With prayer in a variety of languages and a variety of religious traditions, community members across western New York mourned the 11 people murdered in a Pittsburgh synagogue Saturday morning.
On a dark and rainy night at Temple Beth Tzedek Sunday night, people gathered for comfort and religious consolation in prayer and preaching. An overflow crowd was in the sanctuary to hear Cantor Irwin Gelman deliver that memorial prayer, including the names of the 11 people murdered at the Tree of Life synagogue.
Temple Rabbi Samuel Barth said violence like this is forcing life away from the questions of religion.
"Those should be the questions that exercise us here," Barth said, "and not, 'Have we done the right active shooter drills? Have we taken sufficient care of the security of our buildings?' Those have become our questions."
"Though I walk in the Valley of the Shadow of Death, I fear no harm because You are at my side," read NAACP President Rev. Mark Blue from the 23rd Psalm.
While the focus was on the synagogue victims, other religious groups saw it as an attack on the wider community, as many of their religions have been attacked and members murdered over the years. Manjit Leo Singh was there because of attacks on fellow Sikhs.
"Life is about community. Life is about sharing and being with people," Singh said. "When things are well, we share. When things are hard, we share. We pick each other up. We look around and we help."
Rev. George Nicholas said there must be truth and power.
"We have power. All of us in our faith traditions, whether we be Christians, Muslims or Jews, we are believers in God. We believe that God gives up power," Nicolas said. "Power for what? Power to bring forth the beloved community that Dr. King talked about."
The traditional Kaddish prayer for the dead was almost the last element of the "hope and healing" service. As the packed house left the service, there remained the lit candles in memory of those killed in Pittsburgh and those killed in other places, at other times.

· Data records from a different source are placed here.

Neural-network predictions

With ML-r2SCAN, we obtain for Ge2Au9 [C2/m, no. 12] a mass density of 15.9 g/cm3. With ML-r2SCAN shifted to the HSE06 gap, we obtain for PdAgNa2F6 [P1, no. 1] an index of refraction at 589 nm of 2.43. Calculations on Tl2Y3Dy12SrS12 [R-3, no. 148] with ML-r2SCAN yield a spectral position of the reflectivity minimum of 442 nm. With ML-r2SCAN + SOC, we obtain for Pt3Cs2O4 [Fmmm, no. 69] a valence-band spin splitting of 0.00 meV. With ML-r2SCAN, we obtain for MgBi2O6 [P-31m, no. 162] a θD (from mean phonon frequency) of 652 K. With ML-r2SCAN, we obtain for AuMn3 [Cmcm, no. 63] an energetic preference for ferromagnetism over the lowest-lying alternative ordering of -190 meV per magnetic atom. Calculations on PtNb2La [P4mm] with ML-r2SCAN yield a Poisson's coefficient ν of 0.352. Calculations on Pt2Nb3 [I4/mmm, no. 139] with ML-r2SCAN yield an RMS Fermi velocity of 5.41 ×10⁵ m/s. Calculations on RhHfC [P21, no. 4] with ML-r2SCAN yield a R(450 nm) of 46.5 %. Calculations on N15H17ClO [P21, no. 4] with ML-r2SCAN + SOC yield a conduction-band spin splitting of 0.0 meV. Calculations on C6H3ClN2O5 [P21, no. 4] with ML-r2SCAN+rVV10 yield a mass density of 1.92 g/cm3. With ML-r2SCAN, we obtain for a neutral O vacancy defect in Ta4TiO12 [I-4, no. 82] a vacancy-induced change in total magnetic moment of 0.103 μB. With ML-r2SCAN, we obtain for Nd3Ge13Ir4Pd3 [Imm2, no. 44] a R(633 nm) of 52.2 %. With ML-r2SCAN, we obtain for Sr2BaGe2O7 [P-421m] an elastic stiffness C44 of 33.5 GPa. Calculations on CoSbF5 [C2/c] with ML-r2SCAN+U yield a max. atomic-sphere spin moment ms of 2.62 μB. With ML-r2SCAN, we obtain for Sr4MnInSi4Ni6Sn4 [Pna21, no. 33] an RMS Fermi velocity of 3.44 ×10⁵ m/s. Calculations on P42/mnm SnO2(100) on Pnnm InS(010) with ML-r2SCAN+rVV10 with HSE06 band edges yield a CBM of SnO2 relative to InS of -1.52 eV. Calculations on Zn5ScNi6 [P2/m, no. 10] with ML-r2SCAN yield a Fermi-level DOS including spin-orbit effects of 0.331 per eV per atom. Calculations on Pd3Co4Sn [R-3m] with ML-r2SCAN yield a R(650 nm) of 64.4 %. Calculations on La2Zr5Sc7Ni7 [P2/m] with ML-r2SCAN yield a lowest bulk plasmon energy of 13.5 eV. Calculations on ScIn2GeTe4 [P2/m] with ML-r2SCAN+rVV10 yield an interband part of Im ε(ω) at a photon energy of 5 eV of 6.20. With ML-r2SCAN, we obtain for Au5Ag5Zn6Ca4 [P63/mcm, no. 193] a minimum unscreened plasma energy over polarizations of 4.01 eV. With ML-r2SCAN, we obtain for Ga3AlTa4Se11 [C2/m, no. 12] a minimum unscreened plasma energy over polarizations of 0.62 eV. With ML-r2SCAN, we obtain for Sc4ZnAlC2 [P-1] an interband part of Im ε(ω) at a photon energy of 1.25 eV of 19.9. With ML-r2SCAN+U and HSE06, we obtain for Ni2W3O8 [P63mc] a thin-film piezo coefficient e31f (max.) of 0.55 C/m². With ML-r2SCAN+rVV10, we obtain for TmO2H [Cmc21, no. 36] a B/G of 1.99. With ML-r2SCAN, against HSE06's band edges, we obtain for a Pd-for-In substitution in InP [P63mc, no. 186] a deepest defect level measured from the nearest band edge of 0.60 eV. Calculations on InGdO3 [Pnma, no. 62] with ML-r2SCAN yield a sum of infrared (IR) band intensities of 3875 km/mol. Calculations on InIrMg2 [Amm2, no. 38] with ML-r2SCAN yield a R(633 nm) of 55.7 %. Calculations on SrPt2In2 [C2/m] with ML-r2SCAN yield a R(450 nm) of 46.9 %. With ML-r2SCAN, we obtain for Ga2ZnRu4Sc [P4/mmm, no. 123] a B/G of 2.35. Calculations on SnMnLu4Ge2O12 [Cm, no. 8] with ML-r2SCAN+U yield an ω_max of 749 cm-1.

Properties predicted by machine learning for materials that may not exist (not calculations)

1. amorphous SiO2/HfO2 gate stack with 50% B–50% Ra oxide dipole layer: ML-r2SCAN (remark: a learned potential made the glass; this method failed a lab check; the HfO2 is largely crystalline) Vth change -0.931 V
2. amorphous SiO2–HfO2 dielectric stack whose niobium oxide interlayer contains 3.6×10¹⁴ cations per square centimetre: ML-r2SCAN (remark: a learned potential made the glass; this method failed a lab check; the HfO2 is largely crystalline) Vth change -0.238 V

Neural-network predictions for known or invented materials (not simulated directly)

Q: What does ML-r²SCAN+U give for Mg2NbWO6 (space group #225)?
A: The phonon cut-off frequency ν_max is 796 cm-1.

Q: What does ML-r2SCAN meta-GGA give for Ca3V5Ag5O19 (space group #63)?
A: The phonon cut-off frequency ν_max is 930 cm-1.

Task: estimate the ML-r2SCAN meta-GGA result for C22H24N2O6S (space group P1).
Answer: phonon cut-off frequency ν_max 3291 cm-1

Task: estimate the ML-r²SCAN+U result for SrFeO(PO4) (space group #62).
Answer: phonon cut-off frequency ν_max 1164 cm-1

Task: estimate the ML-r²SCAN+U result for SrMgNiF6 (space group #163).
Answer: phonon cut-off frequency ν_max 540 cm-1

Task: estimate the ML-r2SCAN meta-GGA result for Na4Ga3Si3O12(BiH4) (space group #218).
Answer: phonon cut-off frequency ν_max 2327 cm-1

Task: estimate the ML-r2SCAN meta-GGA result for NaCaPO4 (sodium calcium phosphate) (space group #63).
Answer: phonon cut-off frequency ν_max 1161 cm-1

Q: What does ML-r2SCAN meta-GGA give for Hf2CuAgAs2Pd4 (space group #29)?
A: The phonon cut-off frequency ν_max is 243 cm-1.

Q: What does ML-r2SCAN meta-GGA give for CaZn4Pb3O9 (space group #156)?
A: The phonon cut-off frequency ν_max is 647 cm-1.

Q: What does ML-r2SCAN meta-GGA give for NiGa2 (space group #140)?
A: The phonon cut-off frequency ν_max is 273 cm-1.

Q: What does ML-r2SCAN meta-GGA give for Sr3CuTiO6 (space group C2/c)?
A: The phonon cut-off frequency ν_max is 670 cm-1.

Q: What does ML-r²SCAN+U give for Ag2FeGeO4 (space group #31)?
A: The phonon cut-off frequency ν_max is 767 cm-1.

Task: estimate the ML-r2SCAN meta-GGA result for Fr3Ga2F9 (space group #194).
Answer: phonon cut-off frequency ν_max 571 cm-1

Q: What does ML-r2SCAN meta-GGA give for NaKRh2O4 (space group P-3m1)?
A: The phonon cut-off frequency ν_max is 612 cm-1.

Task: estimate the ML-r2SCAN meta-GGA result for Sr5Ti2N6 (space group #2).
Answer: phonon cut-off frequency ν_max 801 cm-1

Task: estimate the ML-r2SCAN meta-GGA result for CuAlBr6 (space group R-3).
Answer: phonon cut-off frequency ν_max 345 cm-1

Q: What does ML-r2SCAN meta-GGA give for KGe3N3 (space group #12)?
A: The phonon cut-off frequency ν_max is 824 cm-1.

Task: estimate the ML-r2SCAN meta-GGA result for YTa2GaPd2O12 (space group #14).
Answer: phonon cut-off frequency ν_max 813 cm-1

Q: What does ML-r2SCAN meta-GGA give for Zn2MgO4 (space group #88)?
A: The phonon cut-off frequency ν_max is 714 cm-1.

Q: What does ML-r²SCAN+U give for ZnCoPuO6 (space group #163)?
A: The phonon cut-off frequency ν_max is 730 cm-1.

Task: estimate the ML-r²SCAN+rVV10 result for Ra3As2N2 (space group P21/m).
Answer: phonon cut-off frequency ν_max 1331 cm-1

Task: estimate the ML-r²SCAN+U result for Zn3NiO4 (space group #221).
Answer: phonon cut-off frequency ν_max 556 cm-1

Q: What does ML-r2SCAN meta-GGA give for TiV8Zn5Si16Ge10 (space group #147)?
A: The phonon cut-off frequency ν_max is 434 cm-1.

Q: What does ML-r2SCAN meta-GGA give for ZnBaO2 (space group I-42d)?
A: The phonon cut-off frequency ν_max is 582 cm-1.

Compound	Space group	Case	Theory	Remark	Transition level above valence band (0/-1) [eV]
Sr2ScGaS5	Cmc21	Cu on S's site	ML-HSE06 hybrid DFT	further charges may be stable	2.4
hexagonal molybdenum ditelluride (MoTe2)	#187	substitutional vanadium impurity at the Mo site	ML-DD-RSH-CAM	further charges may be stable	0.4
monoclinic TiSe2O6	#14	N_O defect	ML-HSE06 hybrid DFT	further charges may be stable	1.7
triclinic calcium metagermanate (CaGeO3)	#2	Li_Ca defect	ML-r2SCAN with HSE06 band edges	further charges may be stable	1.7
triclinic Zn2Al3MgLi3P6	#1	P_Al defect	ML-HSE06 hybrid DFT	further charges may be stable	2.0
orthorhombic nickel metavanadate (NiV2O6)	#60	Si_V defect	ML-r2SCAN with HSE06 band edges	further charges may be stable	1.2
tetragonal Ga2TeSe2	#109	Te_i defect	ML-r2SCAN+rVV10 with HSE06 band edges	further charges may be stable	1.9
triclinic MgNa2Te2	#1	v_Te defect	ML-DD-RSH-CAM	further charges may be stable	3.5
YScSe3	C2/m	Mg on Y's site	ML-DD-RSH-CAM	further charges may be stable	0.1
HfNiSn	F-43m	Al on Sn's site	ML-r2SCAN with HSE06 band edges	further charges may be stable	0.0
orthorhombic cesium metaarsenite (CsAsO2)	#55	As_O defect	ML-DD-RSH-CAM	further charges may be stable	3.8
cubic AlIrVHf	#216	C_V defect	ML-HSE06 hybrid DFT	further charges may be stable	0.4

Estimates, from a fitted model

Columns: ML-estimated volume modulus [GPa]; ML-estimated shear modulus [GPa]; ML-estimated melting temperature [K]; ML-estimated atomic volume Ω [Å³]
Zr3TiSn2C2, 145 80 2200 16.92
CaVSiO5, 129 70 1700 11.18
NiFe2F6, 103 36 1300 11.74
Ba1.92Ca0.08CoF6, 58 30 1300 15.17
BaCa2S3, 55 35 2300 26.2
Cd0.8Be0.2Te, 45.4 17 1200 30.9
CrSi0.25Hf0.75F6, 55 29 1300 15.33
Ca1.94Sr0.06CoGe2O7, 94 26 1600 13.54
Ta3Te4, 56 33 1700 25.7
ZrAlZnB, 127 90 1700 14.45
Ga2Cu5Ge, 115 45 900 13.27
SrGe2N2O2 (R3c, #161), 92 49 1600 14.34
MgSe0.1S0.9, 74 51 1900 17.99
Ge2HfSe6, 26.4 16 1100 25.4
Li1.96Rb0.04S, 38.9 30 1500 16.10
SrGa2Se4 (strontium selenogallate), 34.5 21 1300 26.8
EuCo2Ni4Ge4, 131 62 1300 13.99
Sr2Ca2Cu3HgO8, 101 52 1600 13.66
YbIn7Pt2, 80 32 1100 22.6
ScRhO3, 212 90 1900 10.43
OsGe2 (osmium digermanide) (Pmmn, #59), 192 100 1500 15.57
NaTe2 (Pa-3, #205), 19.4 9 690 32.6
SrAs2O6, 114 61 1500 12.37
Lu0.2Er0.8VO4, 139 54 2000 13.12
NbSnS, 105 52 1500 19.62
TiAsO4, 78 50 1300 12.00
SrRuF6, 49.6 24 930 13.12
Tb2(CuCl)5, 46.6 19 990 20.1
H4SrNa0.32C3.68SO4, 27.2 13 680 11.30
CeC6, 139 100 2200 10.66
SbBr5, 7.8 4.5 320 36.6
Ca3C19O18, 35.2 15 760 13.16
A fitted model's guesses:

When Mg3Au4Al4 (Immm) is calculated with ML-DFT (r2SCAN), the E_form is -0.45 eV atom⁻¹. We ran an ML model of the study of adsorption in HSE06 (starting from r2SCAN's structures) on the (011) Pb3 Pd5 surface (P2/c, no. 13) and found that its HSE06 adsorption energy of CO is -1.42 eV. We ran ML-r2SCAN+rVV10 on hexagonal Lu(0001) on cubic ThTe(111) (remark: this method failed a lab check) and found that its ideal work of separation is 2.28 J/m2. We ran ML-r2SCAN+rVV10 on an Ir(100) contact to MoSi2N4 monolayer and found that its rigid work of separation is 0.54 J/m2. When a dilute Bi impurity in fcc Ag is calculated with ML-DFT (r2SCAN), the enthalpy of solution from the pure element is 0.58 eV. We ran ML-r2SCAN+rVV10 on Fm-3m CeO2(111) on I-42d SiO2(110) (remark: this method failed a lab check) and found that its ideal work of separation is 2.30 J/m2. We ran ML-r2SCAN+rVV10 on double-layer ScAgP2Te6 (remark: this method failed a lab check) and found that its W_sep is 0.283 J/m2. When the (10-14) surface of Ra6YRh(BO3)6 (R-3) (from the bulk band edges) is calculated with ML-DFT (r2SCAN), the E_vac − E_VBM is 4.30 eV. We ran ML-DFT (r2SCAN) on paired Ga-on-Al and Al-on-Ga antisites in Al2 Ga1 N3 (Cc, no. 9) (charge: 0) and found that its energy required to interchange two atoms on nearby lattice sites is 0.03 eV. When La2 O9 Ti3 (I23, no. 197) is calculated with ML-DFT (r2SCAN), the E_form is -3.50 eV atom⁻¹. We ran ML-DFT (r2SCAN) on the (100) O16 Si3 Zr5 surface (Cmmm, no. 65) and found that its E_vac − E_VBM is 7.44 eV. When Cr2 I8 Mn1 (P-1, no. 2) is calculated with ML-r2SCAN+U, the E_form is -0.61 eV atom⁻¹.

Learned estimates of DFT results for real and hypothetical materials (not calculations).

When amorphous YSiOx (Y:Si = 69:31) is calculated with an ML model of a learned potential, the ρ_mass is 4.44 g/cm³.
We ran an ML model of a learned potential on amorphous AlSiScTiOx (Al:Si:Sc:Ti = 43:24:22:11) and found that its ρ_mass is 2.98 g/cm³.
We ran an ML model of a learned potential on amorphous silicon scandium titanium oxide (Sc/(Si+Sc+Ti) = 0.18, Ti/(Si+Sc+Ti) = 0.06) and found that its ρ_mass is 2.39 g/cm³.
When amorphous GeTe (atomic ratio Ge:Te = 25:75) is calculated with an ML model of a learned potential, the ρ_mass is 5.33 g/cm³.
We ran an ML model of a learned potential on amorphous Si73Sc27 oxynitride with 7% N and found that its ρ_mass is 2.61 g/cm³.
We ran an ML model of a learned potential on amorphous Mg–As–Te–Se (16 at.% Mg, 37 at.% As, 19 at.% Te and 28 at.% Se) and found that its ρ_mass is 4.46 g/cm³.
We ran an ML model of a learned potential on amorphous Sb20Ga20Te48Se12 and found that its ρ_mass is 5.46 g/cm³.
When amorphous Ge–As–S (20 at.% Ge, 19 at.% As and 61 at.% S) is calculated with an ML model of a learned potential, the ρ_mass is 2.74 g/cm³.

compound; space group; theory; hole effective mass mh* [m_0]
LiBa3IrO6; C2/c, no. 15; ML-r²SCAN; 8
MgGd2PdO5; P4/mbm, no. 127; ML-r²SCAN; 2.7
C16H32Cl2Sc2N2O2; P-1, no. 2; ML-r2SCAN+rVV10; 12
CsNaBaBr4; P21/m, no. 11; ML-r2SCAN+rVV10; 1.7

Output of a DFT surrogate (not first-principles results).

melt-quenched amorphous Ge14Si15Se71 (at.%) by ML-r²SCAN+D3 (remark: a learned potential made the glass) -> E_form -0.25 eV atom⁻¹
melt-quenched amorphous SiO2–Ta2O5–MgO (65 mol% SiO2, 27.4 mol% Ta2O5, 7.6 mol% MgO) by ML-DFT (r2SCAN) (remark: a learned potential made the glass) -> E_form -2.93 eV atom⁻¹
melt-quenched amorphous SiO2–Ta2O5–Al2O3 (83 mol% SiO2, 9.4 mol% Ta2O5, 7.6 mol% Al2O3) by ML-DFT (r2SCAN) (remark: a learned potential made the glass) -> E_form -2.93 eV atom⁻¹
melt-quenched amorphous Si0.64Al0.36O1.24N0.39 by ML-DFT (r2SCAN) (remark: a learned potential made the glass) -> E_form -2.46 eV atom⁻¹
melt-quenched amorphous Si17Sb13Te70 (at.%) by ML-r²SCAN+D3 (remark: a learned potential made the glass) -> E_form 0.03 eV atom⁻¹
amorphous Si41Y28Al26Ti5 oxide by ML-DFT (r2SCAN) (remark: a learned potential made the glass) -> E_form -3.24 eV atom⁻¹
melt-quenched amorphous Si0.84Ti0.09Sr0.07O1.17N0.5 by ML-DFT (r2SCAN) (remark: a learned potential made the glass) -> E_form -2.33 eV atom⁻¹
amorphous Ge33Si10Se36Te21 by ML-r²SCAN+D3 (remark: a learned potential made the glass) -> E_form -0.11 eV atom⁻¹
melt-quenched amorphous Si15Sb42Te19Se24 (at.%) by ML-r²SCAN+D3 (remark: a learned potential made the glass) -> E_form -0.05 eV atom⁻¹
melt-quenched amorphous Si0.41Y0.31Al0.22Ti0.06O1.06N0.45 by ML-DFT (r2SCAN) (remark: a learned potential made the glass) -> E_form -2.67 eV atom⁻¹
amorphous Ge21Te20Ga18Se41 by ML-r²SCAN+D3 (remark: a learned potential made the glass) -> E_form -0.26 eV atom⁻¹
amorphous Te12Ga12Se76 by ML-r²SCAN+D3 (remark: a learned potential made the glass) -> E_form -0.11 eV atom⁻¹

This is one of the last services at the temple, with a new synagogue opening on North Forest Road in a week.
WNY Muslims also released a statement condemning the attack.
"WNY Muslims condemns the attack on the Synagogue in Pittsburgh, Pennsylvania, in the strongest possible terms and stand by the American Jewish community at this time of hurt and anguish....As Americans, as people of the Book, and as human beings, we must come together in times like these, when divisive rhetoric has become so popular, and hate-linked crimes are on the rise. WNY Muslims calls for everyone to open their hearts and minds to people who look, think, or worship differently than you do, and to recognize the worth of their human souls."
Gov. Andrew Cuomo directed that flags on all state government buildings be flown at half-staff Monday until sunset on Sunday in honor of the shooting victims and "issued a call for peace and civility following a week of horrific shootings and attempted bombings."